Second saga in Normandy Tribunal, in central France, started out with building up a vineyards and producing wine. Eventuelly it became a fair product and we earned some dosh here. During the saga - spanning some 27 game years - we also made arrangements with the local dispossessed and now returned noble, about his abandoned iron mine. Every time our adventures involved defeating a bunch of bandits or misfits, we sent them to the mine as slaves. This naturally led to all sorts of stories about them escaping. During travels and adventures, the magi managed to get ahold of a good glass blower and various craftsmen to make lab tools and vellum and books. We made some devices to lure them to us, among others a sieve to sort sand according to size or composition, to get the best raw materiels.

A short lived third try, also in Normandy, this time at the Mediteranean coast, we has a mixture of agriculture and animal husbandry to supply food, and the rights to demand tolls at a bridge. But we had to to buy our lab stuff and rare items.

A saga based in Constantinople a few years after the sack runs solely on the earnings from massive and well organized trade. The small chapterhouse in the Aegean sea lives on fishing, and whatever supplies come in by boat.

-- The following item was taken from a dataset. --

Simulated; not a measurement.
{"material": "amorphous SiO₂/largely crystalline HfO₂ with an oxide layer of 50% Ba and 50% Tl, at 10.9×10¹⁴ cations/cm²", "family": "thinner and thicker dipole layers between amorphous silica and largely crystalline hafnia", "design": {"dopant": "Tl", "codopant": "Ba", "share": 50, "cations": 12}, "added_cations_1e14_per_cm2": {"Ba": 5.44, "Tl": 5.44}, "method": "Learned potentials made this structure. NEP89 quenched the two films, and PET-MAD relaxed them, and then, with every mass set to 25 u, melted the middle of the stack at 5000 K, held it at 3200 K for 4.5 ps, cooled it to 1400 K in 9 ps and then to 100 K, and relaxed it. r²SCAN at 500 eV (PAW, Γ point, dipole correction) then relaxed it for up to 12 steps, towards 0.12 eV/Å. Atoms tagged 0 stayed where the potentials put them, and those tagged 2 moved as one body. The undoped stacks' and crystalline oxides' values were calculated beforehand in the DFT code, with the same PAW files. A threshold shift is the vacuum step of a blank, which is the same stack with a layer of HfO₂, less this stack's. The blank's layer has as many cations as this one. What HSE06 adds to the blank is taken from a blank with eight. No cell was tested for whether bonds still join the silica to the hafnia.", "check_against_measurements": "At this dose the method failed its check. With La, Al and Y, mean shifts from the blank were 0.37 V off, where predicting no shift gives 0.29, though the three came out in the measured order. From the stack with no layer, which wasn't the check's zero, they were 0.20 V off. The measured values were interpolated or scaled from other doses, and the other elements and quantities are unchecked at this one. No measured shift was compared for Ba. No measured shift was compared for Tl.", "limits": "There is no silicon channel, gate metal or fixed charge, and the layer was put at the interface by hand. The potentials have no explicit long-range electrostatics. PET-MAD's energies favour large dipoles more than r²SCAN's do, so it probably exaggerates differences between layers. The slab's free faces can set its gap. The melt's height is fixed by an assumed volume for each oxide, which the added thickness mostly repeats.", "note": "This is one small glass. Its step scatters from glass to glass by 0.6 to 1.2 V, depending on the layer, so only the mean of many is a prediction. A state's shares are as the DFT code divides it among the atoms, and another division would give other shares.", "zero_of_the_shifts": "The blank only adds HfO₂ to HfO₂, which should shift nothing, yet its vacuum step lies 0.41 ± 0.05 V from that of the stack with no layer, for an unknown cause. So the zero of these shifts is unsure by about that much, and those from the blank were mostly more negative than the measured ones.", "threshold_shift_of_all_cells_V": {"mean": -1.543, "standard_error": 0.081, "cells": 124, "mean_from_the_stack_with_no_layer": -1.138}, "r2SCAN": {"vacuum_step_hafnia_less_silica_eV": -0.274, "slab_gap_eV": 3.162, "highest_filled_state_shares": {"Si": 0.01, "O": 0.52, "Hf": 0.03, "Tl": 0.43, "Ba": 0.0}, "lowest_empty_state_shares": {"Si": 0.02, "O": 0.34, "Hf": 0.04, "Tl": 0.57, "Ba": 0.03}, "threshold_shift_V": -1.662, "largest_force_left_eV_per_angstrom": 0.628, "dopants": {"Ba": {"effective_coordination_number": 5.43, "oxygen_bond_angstrom": 2.725, "share_of_its_oxygens_on_Si": 0.47, "share_of_its_oxygens_on_Hf": 0.69}, "Tl": {"effective_coordination_number": 2.2, "oxygen_bond_angstrom": 2.476, "share_of_its_oxygens_on_Si": 0.62, "share_of_its_oxygens_on_Hf": 0.38}}, "Si_O_Si_bridges": 41, "oxygens_on_one_Si": 14, "O_O_bonds": 0}, "structure_from_the_learned_potentials": {"cell_angstrom": [10.5, 10.5, 31.0], "elements": "Si O Si Si Si O O Si O O Si O O O O O Si O Si O O O O Si O Si Si O O O O Si O O O Si Si Si O O O Si Si Si Si O Si O O O O O O Si O O Si O O O O O O O O O Si O O Si O O Hf Hf O O O O Hf O Hf O O O O O O O Hf O O O O Hf Hf O O O Hf Hf O O Hf Hf O O O Hf O O O O O O O Hf Hf O Hf O O O O O O O O Hf O Hf O Hf Hf O O Hf O Hf O Hf O Hf Hf O O O Tl Ba Tl Ba Ba Ba O Tl Ba O O O O Ba Tl Tl Tl O O", "tags": "000101000001100001110101011000110100001110110110101011000011010011101011212221211122111211212222122122212211221122212211112211121211211221221111111111111111111111111", "positions_angstrom": [[4.517, 4.554, 6.244], [3.075, 4.313, 6.937], [4.161, 9.939, 6.261], [6.681, 6.455, 11.05], [8.043, 7.101, 6.327], [2.579, 2.035, 11.952], [4.951, 3.144, 5.587], [3.866, 0.668, 8.742], [1.1, 3.578, 8.604], [8.564, 9.489, 8.693], [5.426, 1.963, 6.604], [9.818, 7.09, 9.297], [7.396, 1.139, 12.3], [9.339, 2.092, 8.332], [1.422, 2.11, 6.497], [8.844, 5.83, 5.73], [1.598, 0.598, 7.077], [5.648, 6.744, 12.186], [9.64, 3.112, 14.632], [4.306, 0.778, 10.266], [9.036, 8.365, 6.389], [10.394, 4.16, 15.667], [6.899, 2.22, 7.17], [7.739, 6.239, 15.002], [2.257, 0.732, 8.556], [9.362, 4.601, 19.805], [8.844, 8.305, 9.82], [7.51, 6.721, 7.824], [4.508, 1.939, 7.958], [8.569, 0.456, 6.435], [7.747, 5.226, 11.467], [0.255, 7.157, 10.692], [5.689, 4.797, 7.351], [8.689, 6.029, 16.377], [2.621, 10.382, 6.042], [6.006, 6.187, 8.123], [9.541, 4.578, 6.446], [8.461, 1.982, 6.951], [0.815, 6.361, 16.935], [5.928, 5.831, 9.693], [2.864, 9.797, 12.021], [9.264, 9.726, 7.225], [10.096, 5.287, 16.791], [9.101, 5.184, 12.431], [1.624, 3.633, 7.051], [6.021, 2.945, 13.701], [6.199, 1.352, 13.331], [5.227, 0.574, 5.789], [7.163, 7.694, 15.032], [0.638, 4.596, 6.186], [9.59, 3.427, 10.476], [5.017, 7.252, 7.402], [10.398, 1.722, 14.647], [3.49, 0.736, 11.768], [9.304, 4.631, 8.079], [4.519, 5.859, 5.253], [5.155, 7.275, 5.776], [0.322, 10.137, 7.27], [7.457, 7.8, 10.496], [6.354, 0.488, 14.704], [6.736, 7.377, 5.392], [2.996, 7.323, 14.557], [4.384, 8.617, 5.354], [4.37, 9.854, 7.901], [5.783, 2.859, 16.371], [0.072, 9.504, 17.062], [6.6, 3.48, 15.136], [8.979, 3.137, 5.929], [4.796, 0.821, 12.759], [10.008, 3.449, 8.964], [9.901, 8.615, 11.076], [10.308, 5.966, 11.729], [3.679, 2.929, 24.227], [1.814, 9.193, 21.288], [8.922, 1.518, 23.742], [3.681, 1.557, 25.701], [1.931, 4.047, 23.925], [0.468, 0.424, 21.538], [0.18, 2.933, 24.222], [7.122, 2.375, 21.983], [3.32, 0.661, 19.135], [9.674, 7.861, 19.324], [5.427, 1.519, 23.741], [3.676, 6.817, 25.672], [1.866, 7.636, 20.063], [0.162, 8.152, 22.045], [8.143, 2.973, 15.281], [1.934, 9.304, 23.913], [5.448, 8.165, 21.121], [3.691, 2.915, 22.076], [7.179, 4.378, 25.746], [0.178, 2.919, 22.148], [3.676, 4.375, 25.747], [0.182, 8.187, 24.193], [5.427, 5.525, 25.311], [8.928, 4.044, 23.93], [8.024, 5.514, 19.942], [3.685, 9.613, 25.731], [8.932, 0.263, 25.319], [6.762, 10.491, 19.558], [5.427, 4.045, 23.935], [0.181, 4.377, 25.74], [7.182, 8.184, 24.197], [4.657, 7.945, 18.104], [0.178, 6.817, 25.665], [5.425, 6.772, 23.719], [2.773, 4.527, 15.149], [9.12, 7.153, 21.08], [5.436, 9.302, 23.916], [1.931, 6.777, 23.715], [1.618, 10.022, 19.272], [2.784, 8.04, 17.396], [7.176, 1.559, 25.702], [0.183, 9.615, 25.731], [0.181, 1.558, 25.692], [9.102, 1.661, 21.588], [3.683, 8.185, 24.195], [7.176, 6.817, 25.674], [5.246, 1.559, 21.705], [3.598, 8.234, 22.059], [2.103, 2.246, 19.632], [4.358, 9.427, 19.514], [8.923, 6.774, 23.716], [7.186, 9.614, 25.736], [6.659, 8.54, 19.253], [5.425, 9.213, 16.745], [7.222, 0.646, 17.696], [1.931, 5.525, 25.304], [5.278, 1.607, 19.642], [7.176, 2.931, 24.228], [6.0, 10.225, 21.446], [2.848, 6.194, 16.083], [8.929, 5.525, 25.306], [8.571, 0.363, 20.169], [7.299, 7.807, 21.897], [5.434, 0.263, 25.32], [1.935, 1.521, 23.74], [0.97, 8.256, 18.328], [8.931, 9.302, 23.914], [1.934, 0.263, 25.317], [4.598, 6.138, 17.137], [1.848, 1.916, 21.592], [5.614, 0.74, 16.56], [3.242, 0.41, 21.361], [4.868, 6.697, 19.889], [9.501, 3.75, 13.111], [8.982, 10.057, 13.52], [2.441, 5.64, 21.437], [0.342, 1.373, 11.643], [7.109, 2.758, 10.384], [8.201, 8.609, 17.136], [5.056, 8.566, 13.814], [9.893, 4.541, 18.221], [2.657, 2.255, 14.781], [5.934, 4.516, 18.657], [6.59, 5.093, 15.119], [10.339, 5.439, 20.804], [3.748, 0.932, 17.245], [1.798, 7.094, 10.572], [10.294, 1.402, 18.007], [2.936, 5.27, 12.624], [3.78, 8.185, 10.355], [1.603, 9.489, 14.848], [8.712, 6.06, 13.738], [9.148, 3.009, 20.041]]}, "structure_after_r2SCAN": {"cell_angstrom": [10.5, 10.5, 31.0], "elements": "Si O Si Si Si O O Si O O Si O O O O O Si O Si O O O O Si O Si Si O O O O Si O O O Si Si Si O O O Si Si Si Si O Si O O O O O O Si O O Si O O O O O O O O O Si O O Si O O Hf Hf O O O O Hf O Hf O O O O O O O Hf O O O O Hf Hf O O O Hf Hf O O Hf Hf O O O Hf O O O O O O O Hf Hf O Hf O O O O O O O O Hf O Hf O Hf Hf O O Hf O Hf O Hf O Hf Hf O O O Tl Ba Tl Ba Ba Ba O Tl Ba O O O O Ba Tl Tl Tl O O", "tags": "000101000001100001110101011000110100001110110110101011000011010011101011212221211122111211212222122122212211221122212211112211121211211221221111111111111111111111111", "positions_angstrom": [[4.517, 4.554, 6.244], [3.075, 4.313, 6.937], [4.161, 9.939, 6.261], [6.256, 6.857, 11.072], [8.043, 7.101, 6.327], [2.295, 2.188, 11.36], [4.951, 3.144, 5.587], [3.866, 0.668, 8.742], [1.1, 3.578, 8.604], [8.564, 9.489, 8.693], [5.426, 1.963, 6.604], [9.654, 7.153, 9.74], [7.067, 1.439, 12.861], [9.339, 2.092, 8.332], [1.422, 2.11, 6.497], [8.844, 5.83, 5.73], [1.598, 0.598, 7.077], [5.115, 7.335, 12.016], [8.909, 3.844, 15.209], [4.334, 0.741, 10.254], [9.036, 8.365, 6.389], [9.442, 5.158, 16.028], [6.899, 2.22, 7.17], [6.88, 6.962, 15.304], [2.257, 0.732, 8.556], [8.186, 5.518, 20.158], [8.645, 8.444, 9.939], [7.51, 6.721, 7.824], [4.508, 1.939, 7.958], [8.569, 0.456, 6.435], [7.275, 5.742, 11.794], [-0.125, 7.426, 11.231], [5.689, 4.797, 7.351], [7.682, 6.903, 16.756], [2.621, 10.382, 6.042], [6.006, 6.187, 8.123], [9.541, 4.578, 6.446], [8.461, 1.982, 6.951], [-0.229, 7.249, 17.426], [5.785, 6.012, 9.723], [2.769, 10.065, 12.025], [9.264, 9.726, 7.225], [9.079, 6.173, 17.222], [8.43, 5.818, 12.979], [1.624, 3.633, 7.051], [5.67, 3.428, 13.882], [5.707, 1.791, 13.632], [5.227, 0.574, 5.789], [6.193, 8.367, 15.231], [0.638, 4.596, 6.186], [9.599, 3.461, 10.493], [5.017, 7.252, 7.402], [9.848, 2.609, 15.465], [3.331, 0.998, 11.605], [9.304, 4.631, 8.079], [4.519, 5.859, 5.253], [5.155, 7.275, 5.776], [0.322, 10.137, 7.27], [7.148, 8.089, 10.442], [5.432, 1.012, 15.023], [6.736, 7.377, 5.392], [2.053, 7.584, 14.866], [4.384, 8.617, 5.354], [4.37, 9.854, 7.901], [4.847, 3.531, 16.436], [-0.923, 10.325, 17.318], [5.915, 4.057, 15.372], [8.979, 3.137, 5.929], [4.459, 1.467, 12.693], [10.008, 3.449, 8.964], [9.516, 8.908, 11.298], [9.785, 6.376, 12.337], [2.474, 3.857, 24.574], [0.619, 10.117, 21.641], [7.718, 2.446, 24.089], [2.476, 2.484, 26.049], [0.727, 4.975, 24.272], [-0.708, 1.335, 21.838], [-1.024, 3.86, 24.57], [5.922, 3.308, 22.342], [2.194, 1.57, 19.465], [8.53, 8.794, 19.616], [4.223, 2.446, 24.088], [2.472, 7.744, 26.02], [0.698, 8.529, 20.453], [-1.055, 9.087, 22.378], [7.41, 3.571, 15.841], [0.729, 10.231, 24.26], [4.263, 9.086, 21.52], [2.495, 3.83, 22.418], [5.975, 5.305, 26.093], [-1.011, 3.823, 22.48], [2.471, 5.302, 26.094], [-1.022, 9.115, 24.54], [4.223, 6.453, 25.658], [7.723, 4.972, 24.278], [6.855, 6.441, 20.224], [2.481, 10.541, 26.078], [7.728, 1.19, 25.666], [5.567, 11.374, 19.882], [4.223, 4.972, 24.282], [-1.023, 5.305, 26.087], [5.978, 9.111, 24.545], [3.645, 8.798, 18.489], [-1.026, 7.744, 26.012], [4.22, 7.7, 24.066], [1.793, 5.004, 16.515], [7.937, 8.096, 21.381], [4.232, 10.229, 24.263], [0.727, 7.704, 24.062], [0.516, 10.889, 19.588], [1.744, 8.838, 17.782], [5.972, 2.487, 26.05], [-1.021, 10.542, 26.078], [-1.023, 2.486, 26.04], [7.887, 2.593, 21.935], [2.479, 9.112, 24.542], [5.972, 7.745, 26.021], [4.058, 2.464, 22.058], [2.407, 9.167, 22.416], [0.931, 3.118, 19.952], [3.283, 10.364, 19.824], [7.719, 7.701, 24.063], [5.981, 10.542, 26.084], [5.551, 9.426, 19.544], [4.323, 9.957, 16.982], [5.996, 1.459, 18.001], [0.726, 6.453, 25.651], [4.102, 2.548, 19.998], [5.972, 3.858, 24.575], [4.822, 11.137, 21.784], [1.843, 6.908, 16.648], [7.724, 6.452, 25.653], [7.361, 1.303, 20.509], [6.13, 8.742, 22.24], [4.23, 1.19, 25.667], [0.731, 2.448, 24.087], [-0.131, 9.083, 18.696], [7.727, 10.23, 24.261], [0.73, 1.19, 25.664], [3.684, 7.011, 17.541], [0.662, 2.827, 21.925], [4.496, 1.463, 16.755], [2.069, 1.321, 21.685], [3.72, 7.612, 20.294], [8.685, 4.348, 13.627], [8.542, 10.247, 13.696], [1.29, 6.545, 21.818], [0.223, 1.669, 12.026], [7.145, 3.116, 10.942], [7.1, 9.523, 17.346], [4.038, 8.996, 14.02], [8.797, 5.388, 18.608], [1.885, 3.15, 15.298], [4.784, 5.289, 19.062], [5.897, 5.675, 15.239], [9.148, 6.368, 21.158], [2.651, 1.751, 17.539], [1.428, 7.36, 11.427], [9.184, 2.282, 18.42], [2.158, 5.722, 13.152], [3.291, 8.246, 10.311], [0.885, 10.43, 15.708], [7.979, 6.857, 14.116], [7.915, 3.94, 20.406]]}, "run_times": ["melt and quench of 2 cells with the learned potential PET-MAD, 64 runs (165 atoms): 3,746 to 5,618 s each on 4 vCPUs (AMD EPYC).", "r²SCAN relaxation, 124 runs (165 atoms): 135 to 843 s each on 16 vCPUs (AMD EPYC, Intel Xeon).", "HSE06 single point, 4 runs (165 atoms): 507 to 550 s each on 16 vCPUs (AMD EPYC)."]}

And a saga based in Denmark featured a special deal made with Harco. They supplied all our needs if we'd actively search for and investigate the Order of Doin and the little known northern lands. As this deal is about to go sour - since we a) don't want to be their puppets b) know they'll never really be satisfied c) don't want to spend all out time discovering the OoO and d) might not want to tell them everything - we're starting to do some trade with Holland, do some raid in Sweden (mainly after silver, iron and slaves) and are about to start up an effective mining salt, lime and gypsum operation, using magic devices.

ReCo wards anyone?

Yes...that would be the clever thing. But this was back in 4th ed and before wards went amok. Also, not good for the stories. Think of this as a Covenant Hook; good income, good resources, good place to dump prisoners and not worry about them...until some of them escape.